- _Aim of the task_: Write out the data below exactly, from its first line to the line containing "114.3 cm⁻¹ |", that line included.

[Collected data entries]

crystal, symmetry, case, theory, remark, DOS near EF (about ±0.2 eV) [states/eV per atom]
YScPd2, P4/mmm, "(110) surface plane, 7.1-Å-thick slab", DFT-LDA, doubtful, 0.603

Calculated properties

| Formula | Symmetry | Case | Functional | Remark | Result |
|---|---|---|---|---|---|
| orthorhombic TiTaPd2Si2 | Amm2 | keeping the TiTaNi2Si2 lattice | r2SCAN | - | lowest optical phonon at the zone centre (negative if imaginary) 114.3 cm⁻¹ |
| SnGe2STe2 | P3m1 | at 2 GPa | r2SCAN | - | lattice constant a 4.120 Å; lattice constant c 10.53 Å; density 5.913 g/cm³; mean distance to the nearest neighbour 2.770 Å; shortest distance from Ge to its first shell of neighbours 2.802 Å; longest distance from Ge to its first shell of neighbours 3.171 Å |
| BaSrCa2Si2 | Pmn21 | - | optB88-vdW | doubtful: it includes the strain energy of another functional's geometry | energy of formation -0.53 eV/atom |
| La5YAu4Zn2 | I4mm | - | r2SCAN+SOC | - | calculated band gap 0.00 eV |
| monoclinic SrZrAs2O8 | C2/m | - | r2SCAN | - | mean electronic relative permittivity 3.119; long-wavelength refractive index (mean over directions) 1.766 |
| Au2SnSb | R-3m | +1.5% biaxial strain in the (11-20) plane, other dimensions held | rMS-RPBEl | - | calculated band gap 0.00 eV |
| orthorhombic BaSrFe2Rh2P4 | C222 | - | HSE06 | - | bulk modulus 99 GPa |
| tetragonal CsRb2KH4 | P4/mmm | (001) plane strained biaxially by -3% | HSE06 | - | calculated smallest direct gap 3.156 eV; energy relative to the unstrained cell 4.968 meV/atom; mean in-plane stress, positive in tension -1.021 GPa |
| cubic LiTiRhPb | F-43m | under uniaxial strain of +1% in the [001] direction, other dimensions fixed | PBEsol | without LO-TO splitting | top optical phonon 382 cm-1 |
| Sr2P2O2S3 | C2/m | - | MACE-MPA-0 (machine-learned potential) | without LO-TO splitting | top optical phonon 869 cm-1 |
| Mg2LaPt2 | I4/mmm | - | PBEsol | - | phonon-limited resistivity at 300 K 13.9 μΩ cm |
| rhombohedral RbTlO | R3m | - | r2SCAN+D3(BJ)-ATM | - | lowest optical phonon at the zone centre (negative if imaginary) 63.67 cm⁻¹; mean electronic relative permittivity 5.113; long-wavelength refractive index (mean over directions) 2.261 |
| ZrNbSn | I4/mmm | - | rVV10 | - | density of states within about 0.4 eV of the Fermi level 0.622 states/eV per atom |
| rhombohedral K3Cu3P2 | R-3m | pressurized to 4 GPa | PET-OMat-S+D3(BJ) (machine-learned potential) | without LO-TO splitting | top optical phonon 407 cm-1 |
| Pt2GeO6 | C2/m | - | PBEsol | doubtful: it includes the strain energy of another functional's geometry | energy of formation -0.87 eV/atom |
| orthorhombic In4GaP3Sb2 | Imm2 | - | HSE06 | - | mean electron mass 0.05 m_e |
| tetragonal Ti3Zn2Ge | P4/mmm | - | LAK | - | net moment 0.47 μB/atom |
| trigonal Ga2Al4N5P | P3m1 | - | PBEsol | - | elastic Debye temperature 652.2 K |
| monoclinic RbKAuSb | P21/m | - | LDA | - | mean electron mass 0.27 m_e |
| monoclinic Cs2Cd2SSe2 | C2/m | (100) plane strained biaxially by +1% | HSE06 | - | volume 34.8 Å³/atom |
| monoclinic Mg4NbVAs6 | Cm | - | LDA | doubtful: it includes the strain energy of another functional's geometry | energy of formation -0.26 eV/atom |
| hexagonal TiRhAl | P63/mmc | - | HISS | - | calculated band gap 0.00 eV |
| Sr3Ag2Sn2P4 | P-3m1 | - | HSE06 | - | density of states within about 0.4 eV of the Fermi level 0.194 states/eV per atom |
| wurtzite GaN | P63mc | +3% biaxial strain in the (10-10) plane | PET-MAD-S 1.6 (machine-learned potential) | - | energy relative to the unstrained cell 24.12 meV/atom; mean in-plane stress, positive in tension 10.82 GPa |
Formula  Space group  System  Functional  Calculated lowest direct bandgap [eV]  observed
MgNa₂Se₂  Ibam, #72  uniaxial strain ∥ [001]: +2.4%, transverse dimensions constant  PBE0  3.745  -
SbTaCl₈  P2, #3  -  DFT-LDA  1.753  -
ordered SnS₀.₅Se₁.₅  -  freestanding sheet  HSE06@PBE  1.563  -
InGaAl2Sb4  Cm  -  DFT (PBEsol)  0.400  -
Cd₂BaP₂  P-3m1, #164  -2.4% (0001) biaxial strain, out-of-plane dimension fixed  HSE06@PBE  1.496  unstrained Cd2BaP2 (P-3m1): band gap = 1.46 eV (powder, photoluminescence)
La2Zr2O7  Fd-3m  -2.4% uniaxial strain along [001]  SCAN  4.250  -
MgCdSnGeO6  R3  on the lattice of MgZnSnGeO6  DFT (PBEsol)  2.371  -
ordered GaSe₀.₈₇₅S₀.₁₂₅  P3m1, #156  (0001) in-plane biaxial strain of +0.5%  PBE+D3(BJ)  0.697  -
NbCs₃O₈  I-42m, #121  -  vdW-DF-cx  3.003  -
ordered GaP₀.₅As₀.₅  Pmn2₁, #31  -  r2SCAN+rVV10  1.622  GaP0.5As0.5 (alloy, F-43m): smallest direct gap = 2.04 eV (polycrystal, 1e+17 carriers per cm³, 300 K, electroreflectance)
wurtzite AlP  P6₃mc, #186  -  GW (G0W0@PBE)  3.366  AlP (zincblende, F-43m): smallest direct gap = 3.63 eV (4 K, optical)
HfZrPbCaO₆  I-4, #82  -  DFT (PBE)  3.380  -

- _Answer below_:
crystal, symmetry, case, theory, remark, DOS near EF (about ±0.2 eV) [states/eV per atom]
YScPd2, P4/mmm, "(110) surface plane, 7.1-Å-thick slab", DFT-LDA, doubtful, 0.603

Calculated properties

| Formula | Symmetry | Case | Functional | Remark | Result |
|---|---|---|---|---|---|
| orthorhombic TiTaPd2Si2 | Amm2 | keeping the TiTaNi2Si2 lattice | r2SCAN | - | lowest optical phonon at the zone centre (negative if imaginary) 114.3 cm⁻¹ |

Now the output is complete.